DIRECTIONS FOR THIS TASK> Every line of the entries below from the one containing "Remark | Result |" to the one containing "energy 0.3 J/m² |", both ends included, must be written out exactly. No other line belongs in the answer.
•••••
{"compound": "Mn4FeAl5", "space_group": "P4/mmm", "method": "DFT (PBEsol)", "electronic density of states near the Fermi level (within about 0.2 eV) [states/eV per atom]": 0.723, "spin polarization P close to the Fermi level [%]": -21.29, "isotropic shear modulus μ (Hill approximation) [GPa]": 71.05, "polycrystalline Young's modulus (Hill) [GPa]": 181.1, "elastic tensor component C11 [GPa]": 279.0, "elastic tensor component C12 [GPa]": 76.95}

First-principles data

| Compound | Symmetry | Case | experiment | Method | Remark | Result |
|---|---|---|---|---|---|---|
| VTaO4 | I-4m2, #119 | (100)-oriented surface, 5.8 Å thick film | - | GGA-PBEsol | - | net magnetic moment 0.3 μB per atom |
| GaSe | - | Se_Ga (q = 0) in a sheet, 36-atom simulation cell | - | GGA-PBEsol | - | net spin moment of the cell 1 μB; largest spin moment on one atom 0.167 μB |
| Sb2STe2 | C2/m, #12 | (010)-oriented surface, 6.2 Å thick film | - | GGA-PBE | - | surface energy 0.3 J/m² |
| Cr2MoWN4 | Fmm2, #42 | - | - | PET-OMat-S (machine-learned potential) | - | transverse speed of sound in a polycrystal 3.822 km/s; elastic Debye temperature 606.4 K |
| TiO2(B) | - | (100)-oriented surface, 11.5 Å thick film | TiO2 (TiO2 (B), C2/m): band gap = 3.0 eV (n-type) | DFT-LDA | - | calculated band gap 2.8 eV |
| Al2PAs | Pmn21, #31 | - | - | HSEsol | - | calculated band gap 2.0 eV |
| scheelite SrWO4 | I41/a, #88 | - | formation enthalpy = -2.84 eV/atom (298 K) | GGA-PBEsol | - | formation energy -2.7 eV per atom |
| PdAu | P2/m, #10 | (001)-oriented surface, 11.5 Å thick film | - | EAM (force field) | - | surface energy 1.2 J/m² |
| MgLaGa | P31m, #157 | Li_Mg, 1 out of 9 | - | r²SCAN | - | density of states within about 0.4 eV of the Fermi level 0.421 states/eV per atom |
| YSc2InN4 | I-4m2, #119 | (100)-oriented surface, 6.9 Å thick film | - | GGA-PBEsol | - | electron affinity 2.9 eV |
| TiMo2ReS8 | Pmm2, #25 | V_S (q = 0) (next to 1 Mo and 2 Ti), 24-atom supercell, referenced to the pure elements | - | r²SCAN | doubtful: it includes the strain energy of another functional's geometry | formation energy 2.1 eV |
| B2 LuAu | Pm-3m, #221 | (110)-oriented surface, 20.0 Å thick film | - | r²SCAN | doubtful: it includes the strain energy of another functional's geometry | surface energy 1.2 J/m² |
| TlGa3Ge4Te4 | P1, #1 | Ga_i (q = 0), 24-atom simulation cell | - | DFT-LDA | - | calculated gap between filled and empty levels 0.000 eV |
| HfTi6N7 | P-1, #2 | Hf_Ti (q = 0) (site 2 of 3), 28-atom simulation cell | - | GGA-PBE | - | density of states within about 0.4 eV of the Fermi level 0.399 states/eV per atom |
| hexagonal LiO | P63/mmc, #194 | Li_i (q = 0), 32-atom supercell, O-rich conditions | - | MACE-MPA-0 (machine-learned potential) | - | formation energy 2.2 eV |
| hcp Mg | P63/mmc, #194 | (0001)-oriented surface, 7.7 Å thick film | work function = 3.84 eV (hcp, (0001) face) | rSCAN | - | work function 4.0 eV |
•••••
ANSWER BELOW>
| Compound | Symmetry | Case | experiment | Method | Remark | Result |
|---|---|---|---|---|---|---|
| VTaO4 | I-4m2, #119 | (100)-oriented surface, 5.8 Å thick film | - | GGA-PBEsol | - | net magnetic moment 0.3 μB per atom |
| GaSe | - | Se_Ga (q = 0) in a sheet, 36-atom simulation cell | - | GGA-PBEsol | - | net spin moment of the cell 1 μB; largest spin moment on one atom 0.167 μB |
| Sb2STe2 | C2/m, #12 | (010)-oriented surface, 6.2 Å thick film | - | GGA-PBE | - | surface energy 0.3 J/m² |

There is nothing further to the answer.